I would have liked to see Ship It go even further with Forest’s character, but also understand why it didn’t. Frankly, it already feels like a fantasy to see a privileged white man entrenched in Hollywood’s system of racist, sexist power do any kind of work on himself. This is why the world of fanfiction can be so subversive and cathartic. If slash fanfiction is a way for predominantly girls and women to give male characters the tools and support they need to go about doing their own emotional labor and push past the narrowest confines of masculinity to something freer, then Ship It does the same. Ship It allows Forest the time and space to expand his own understanding of fandom and, with it, his own definition of self.
This is a long way of describing just how empathetic this book is, even to its most unlikeable characters. Demon Heart showrunner Jamie acts as an antagonist in Claire’s mission to make “SmokeHeart,” the slash ship from Demon Heart that Claire writes fanfiction about, happen. However, at one point in the narrative, Ship It even gives Jamie the floor, letting him explain the many constraints of storytelling within the television industry. Jamie is a dick, unwilling to even engage Claire in honest conversation until she forces him to, but that doesn’t mean he doesn’t make some relevant points.
Lundin has brought the empathy inherent in the world of fanfiction to the world of this YA novel. It’s Ship It‘s most inspiring element. This book is an examination of what happens when fandom and Hollywood collide. In Lundin’s imagining, it doesn’t have to be a clash; it can and should be a conversation.
I hope the Claires of the world read this book because they deserve it, but I hope the Forests of the world read this book, too. If you’ve ever been curious about the worlds of fandom, fanfiction, shipping, or con-going, then Ship It is a great, fictional introduction to those worlds from an author who is in a unique position to understand both fan culture and Hollywood.

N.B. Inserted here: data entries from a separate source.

Relaxed structures from a DFT study of Cu on Be's site in BeO (P63mc)

They can include metastable forms and reference structures, such as a clean host or a free molecule. Learned potentials proposed many of the starting structures, and made any amorphous part.

A periodic cell (Be51CuO52, charge +2, net moment 1 μB), relaxed in DD-RSH-CAM:
104
Lattice="6.7271 6.991 0 -2.6908 9.3213 0 4.0363 2.3303 8.741" pbc="T T T"
Be 1.399 3.946 0.018
Be 5.326 6.138 0.014
Be 0.006 6.208 0.005
Be -1.295 8.462 0.025
Be 1.334 8.541 0.005
Be 3.924 8.559 0.025
Be 0.111 10.875 0.017
Be 5.325 10.939 0.028
O 1.338 3.886 1.648
O 2.683 6.225 1.642
O 5.378 6.224 1.644
O 2.7 10.87 1.646
O 4.043 13.215 1.641
O 4.033 3.883 1.715
O 0.002 6.215 1.652
O -1.344 8.547 1.653
O 1.339 8.549 1.655
O 4.026 8.547 1.659
O 6.728 8.546 1.731
O 0.004 10.868 1.651
O 5.381 10.881 1.655
Be 2.646 3.08 2.148
Be 4.023 5.491 2.139
Be 2.744 12.401 2.135
Be 1.341 5.455 2.188
Be 0.008 7.762 2.197
Be 2.672 7.776 2.195
Be 5.331 7.755 2.232
Be -1.299 10.066 2.236
Be 1.358 10.089 2.192
Be 4.036 10.098 2.198
Be 6.717 10.151 2.228
Be 5.389 12.442 2.192
Be 4.041 14.759 2.191
O 2.688 3.107 3.822
Be 4.038 3.884 3.794
O 1.346 5.439 3.831
O 4.036 5.441 3.816
O -0.001 7.77 3.841
O 2.688 7.767 3.839
O 5.375 7.763 3.846
O 8.081 7.765 3.85
O 1.348 10.101 3.837
O 4.035 10.097 3.837
O 6.725 10.109 3.843
O 2.695 12.428 3.818
O 5.382 12.433 3.834
O 4.035 14.761 3.833
Be 1.332 3.902 4.363
Be 2.674 6.223 4.358
Be 5.396 6.214 4.366
Be 1.342 8.544 4.371
Be 4.028 8.546 4.376
Be 6.726 8.549 4.373
Be 0.008 10.862 4.368
Be 2.692 10.86 4.359
Be 5.37 10.883 4.374
Be 4.053 13.215 4.355
Be 6.727 13.212 4.37
Be 5.385 15.528 4.378
O 2.692 6.226 6.013
O 5.386 6.214 6.017
O 4.035 8.541 6.023
O 6.726 8.545 6.02
O 9.4 8.537 6.018
O 1.339 8.559 6.026
O 2.697 10.87 6.012
O 5.373 10.879 6.022
O 8.053 10.88 6.007
O 4.056 13.205 6.006
O 6.743 13.211 6.023
O 5.376 15.525 6.028
O 4.033 3.87 6.35
Be 4.035 5.6 6.549
Be 5.387 7.787 6.548
Be 6.692 10.098 6.55
Be 5.422 12.429 6.548
Be 8.048 7.738 6.551
Be 2.677 7.797 6.551
Be 9.237 10.008 6.56
Be 1.341 10.1 6.551
Be 4.049 10.076 6.551
Be 2.866 12.338 6.557
Be 8.07 12.437 6.553
Be 4.048 14.754 6.557
Be 6.73 14.762 6.556
O 6.731 5.428 8.225
O 4.04 5.572 8.192
O 8.047 7.732 8.216
O 2.68 7.787 8.205
O 5.387 7.776 8.202
O 9.208 10.023 8.185
O 4.046 10.07 8.204
O 6.681 10.102 8.202
O 2.893 12.356 8.186
O 5.431 12.429 8.203
O 8.085 12.429 8.209
O 6.727 14.766 8.22
O 8.068 17.123 8.211
Cu 4.03 3.82 8.67
Be 6.711 8.558 8.734
Be 6.745 13.208 8.737
Be 5.383 15.523 8.738
Be 8.071 15.547 8.735

A periodic cell (Be51CuO52, charge +1, net moment 2 μB), relaxed in DD-RSH-CAM:
104
Lattice="6.7271 6.991 0 -2.6908 9.3213 0 4.0363 2.3303 8.741" pbc="T T T"
Be 1.392 3.93 0.015
Be 5.319 6.15 0.013
Be 0.005 6.207 0.002
Be 2.678 6.218 0.003
Be -1.297 8.48 0.011
Be 1.336 8.542 0.002
Be 3.934 8.552 0.011
Be 0.102 10.877 0.013
Be 2.71 10.885 0.003
Be 5.341 10.931 0.012
Be 1.344 13.194 0.004
Be 4.028 13.219 0.002
O -1.342 8.547 1.647
O 5.382 10.88 1.649
O 1.348 3.883 1.654
O 4.034 3.882 1.659
O 0.001 6.214 1.651
O 2.689 6.215 1.655
O 5.369 6.215 1.651
O 1.34 8.547 1.653
O 4.024 8.547 1.652
O 6.725 8.541 1.703
O 0.011 10.876 1.657
O 2.698 10.881 1.656
O 4.033 13.214 1.652
Be 2.697 3.108 2.196
Be 1.345 5.446 2.189
Be 4.024 5.43 2.194
Be 0.007 7.763 2.192
Be 2.677 7.768 2.192
Be 5.334 7.75 2.216
Be -1.303 10.078 2.216
Be 1.359 10.096 2.192
Be 4.033 10.103 2.192
Be 6.725 10.14 2.211
Be 2.692 12.431 2.19
Be 5.381 12.439 2.188
Be 4.034 14.76 2.187
O 1.344 5.441 3.831
O 0 7.769 3.836
O 2.688 7.768 3.837
O 5.375 7.766 3.837
O 8.075 7.767 3.837
O 1.347 10.097 3.836
O 4.037 10.098 3.834
O 6.724 10.102 3.834
O 5.383 12.43 3.83
O 4.037 14.763 3.829
O 2.694 3.11 3.852
O 4.034 5.429 3.853
O 2.687 12.433 3.851
Be 1.336 3.894 4.362
Be 4.037 3.88 4.365
Be 2.682 6.22 4.363
Be 5.388 6.213 4.365
Be 1.343 8.546 4.37
Be 4.029 8.547 4.372
Be 6.725 8.546 4.37
Be 0.003 10.869 4.366
Be 2.692 10.868 4.361
Be 5.375 10.881 4.37
Be 4.047 13.211 4.357
Be 6.727 13.209 4.367
Be 5.383 15.53 4.371
O 2.686 6.222 6.013
O 5.389 6.217 6.013
O 4.036 8.541 6.02
O 6.724 8.547 6.017
O 9.407 8.536 6.012
O 1.343 8.553 6.023
O 2.695 10.866 6.011
O 5.375 10.879 6.018
O 8.051 10.884 6.004
O 4.057 13.211 6.002
O 6.734 13.212 6.017
O 5.381 15.534 6.019
O 4.035 3.875 6.121
Be 2.614 3.078 6.499
Be 4.036 5.49 6.498
Be 2.684 7.781 6.55
Be 5.384 7.774 6.548
Be 8.059 7.755 6.548
Be 1.342 10.101 6.547
Be 4.042 10.087 6.547
Be 6.705 10.1 6.548
Be 2.766 12.398 6.498
Be 5.404 12.431 6.549
Be 8.067 12.437 6.547
Be 4.046 14.758 6.547
Be 6.729 14.763 6.554
O 6.729 5.427 8.209
O 4.038 5.567 8.179
O 8.046 7.739 8.206
O 2.678 7.789 8.207
O 5.387 7.772 8.205
O 9.21 10.027 8.167
O 4.046 10.071 8.204
O 6.681 10.095 8.204
O 2.897 12.357 8.166
O 5.434 12.43 8.207
O 8.083 12.43 8.208
O 6.731 14.767 8.21
O 8.065 17.123 8.211
Cu 4.035 3.82 8.617

A periodic cell (Be51CuO52, net moment 1 μB), relaxed in DD-RSH-CAM:
104
Lattice="6.7271 6.991 0 -2.6908 9.3213 0 4.0363 2.3303 8.741" pbc="T T T"
O 0 6.214 1.648
O -1.344 8.546 1.65
O 1.343 8.544 1.648
O 4.034 8.543 1.649
O 5.386 10.881 1.649
O 1.342 3.886 1.653
O 4.032 3.878 1.656
O 2.691 6.216 1.651
O 5.372 6.215 1.654
O 0.001 10.869 1.655
O 2.698 10.877 1.652
O 4.031 13.21 1.652
O 6.724 8.545 1.823
Be 2.688 3.104 2.186
Be 1.345 5.442 2.183
Be 4.03 5.432 2.188
Be 0.002 7.766 2.183
Be 2.688 7.769 2.184
Be 5.362 7.76 2.233
Be -1.332 10.088 2.232
Be 1.351 10.095 2.182
Be 4.041 10.098 2.182
Be 6.725 10.117 2.233
Be 2.688 12.429 2.186
Be 5.381 12.434 2.183
Be 4.033 14.763 2.179
O 2.692 3.106 3.846
O 1.344 5.441 3.829
O 4.035 5.429 3.846
O -0.002 7.766 3.833
O 2.688 7.771 3.832
O 1.347 10.096 3.827
O 4.04 10.097 3.832
O 2.686 12.43 3.844
O 5.381 12.431 3.831
O 4.037 14.762 3.827
O 5.367 7.76 3.863
O 8.085 7.757 3.862
O 6.725 10.114 3.863
Be 1.341 3.893 4.372
Be 4.034 3.881 4.385
Be 2.685 6.22 4.359
Be 5.385 6.212 4.372
Be 1.342 8.545 4.364
Be 4.031 8.544 4.376
Be 6.727 8.546 4.373
Be 0.004 10.867 4.373
Be 2.691 10.867 4.359
Be 5.376 10.881 4.376
Be 4.041 13.211 4.359
Be 6.727 13.206 4.364
Be 5.382 15.529 4.378
O 2.679 6.232 5.997
O 5.395 6.223 6.006
O 1.339 8.548 6.014
O 4.033 8.542 6.021
O 6.728 8.549 6.022
O 9.413 8.528 6.006
O 2.693 10.855 5.997
O 5.373 10.878 6.021
O 8.057 10.886 6.006
O 4.055 13.207 5.998
O 6.733 13.208 6.014
O 5.381 15.525 6.023
O 4.035 3.884 6.091
Be 4.035 5.506 6.531
Be 1.342 10.099 6.546
Be 9.358 10.065 6.532
Be 2.749 12.393 6.526
Be 8.076 12.434 6.547
Be 4.036 14.752 6.548
Be 2.681 7.782 6.553
Be 5.387 7.777 6.553
Be 8.064 7.753 6.552
Be 4.038 10.088 6.554
Be 6.715 10.102 6.552
Be 5.397 12.43 6.552
Be 6.728 14.758 6.554
O 4.036 5.681 8.136
O 9.205 9.975 8.138
O 2.903 12.305 8.132
O 6.717 5.418 8.203
O 8.044 7.72 8.205
O 2.663 7.815 8.205
O 5.402 7.799 8.204
O 4.052 10.064 8.203
O 6.688 10.101 8.203
O 5.435 12.428 8.204
O 8.092 12.43 8.202
O 6.726 14.759 8.207
O 8.063 17.106 8.202
Cu 4.036 3.882 8.719
Be 5.395 6.27 8.731
Be 4.042 8.544 8.734
Be 9.363 8.503 8.732
Be 6.725 8.551 8.735
Be 2.733 10.835 8.73
Be 5.376 10.87 8.734
Be 8.016 10.858 8.729
Be 4.096 13.179 8.732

Culture has long been obsessed with policing what girls and women care about. Fandom has long been an escape from that lecture, a community that exists outside of a commercial sector largely unconcerned with and inaccessible to those with any identity past straight, white, cisgender man of means. That exclusivity is slowly changing, as people like Britta Lundin break into the industry in greater and more diverse numbers. Books like Ship It are part of the story of that change.